During the 1936-1937 season, Stone worked out with the St. Paul Saints of the American Baseball Association. She moved to the California Bay Area to care for her sister Bunny and lived there from 1937 to 1946. She worked at a shipyard in the daytime as a forklift operator, and at night, she worked at a cafeteria. While in San Francisco, Stone played for the Wall Post American Legion Team and the San Francisco Sea Lions in the West Coast Negro Baseball League, making about $200 to $300 a month. In 1949, she played a season with the New Orleans Creoles but left to play with the Black Pelicans, another Louisiana team.
Toni Stone married Aurelious Pescia Alberga, a man forty years her senior, in 1950. Although Alberga did not approve of his wife playing baseball, she continued to play.

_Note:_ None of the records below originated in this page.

Calculated properties

potassium copper chromium chloride KCuCrCl₆ in C2; r²SCAN+U+rVV10; volume 25.2 Å³ per atom
Gd₄N₂SeS₂ in C2/m; r2SCAN; volume 22.6 Å³ per atom
Fe-Pd-Al compound Fe₂Pd₅Al in Pbam; r2SCAN; volume 14.2 Å³ per atom
Ca3Ag5Ga6 in Immm; r2SCAN; volume 20.1 Å³ per atom
Ta-Pt-Zn compound Ta₂Pt₉Zn in P4/mmm; r2SCAN; volume 15.4 Å³ per atom
Pd-Pt-Zn compound PdPt₂Zn₄ in I4/mmm; r2SCAN; volume 15.4 Å³ per atom
PdP₄F₁₂ in I4̄3m; r²SCAN+rVV10; volume 15.4 Å³ per atom
Sc-Pd-Zn-Al compound Sc₄Pd₂ZnAl in R3̄m; r2SCAN; volume 18.5 Å³ per atom
Ba-Y-Ag compound BaY₄Ag₅ in P4/mmm; r2SCAN; volume 25.4 Å³ per atom
Rb2K3CuAs2 in P63/mmc; r²SCAN+rVV10; volume 34.5 Å³ per atom
Sr-Pt-Zn compound SrPt₂Zn₂ in I4/mmm; r2SCAN; volume 19.7 Å³ per atom
Ba2Ag2ZnO2Se2 in I4/mmm; r2SCAN; volume 20.1 Å³ per atom
calcium iron boride CaFeB in P4/nmm; r²SCAN+rVV10; volume 17.6 Å³ per atom
calcium yttrium copper telluride CaYCuTe₃ in P2₁/m; r²SCAN+rVV10; volume 29.0 Å³ per atom
K₄P₂S₆·4H₂O in P2₁/c; r2SCAN; volume 16.9 Å³ per atom
aluminium monotelluride in Fmm2; r²SCAN+rVV10; volume 31.7 Å³ per atom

In 1953, Stone became the first woman to play professional baseball in the Negro League when she signed with the Indianapolis Clowns, a team with a reputation like the Harlem Globetrotters. She dropped ten years off of her birthday and claimed she had a master’s degree to add to her appeal. During the season, she even hit a single off Satchel Paige. Stone appeared in fifty games in her first season but was traded during the off-season to the Kansas City Monarchs. After the 1953-1954 season with the Monarchs, Stone retired from professional baseball, finishing her career with a batting average of .243.
In 1990, St. Paul, Minnesota, Stone’s adopted hometown, declared March 6 “Toni Stone Day.” The city also named a baseball field in her honor in 1996. Toni Stone Field is located in the Dunning Baseball Complex, near the neighborhood where Stone grew up. She was inducted into the International Women’s Sports Hall of Fame (1993) and posthumously into the Minnesota Sports Hall of Fame (2021).
Toni Stone cared for her husband Aurelious until his death in 1987 at the age of 103. Toni Stone died of heart failure on November 2, 1996, in Oakland, California.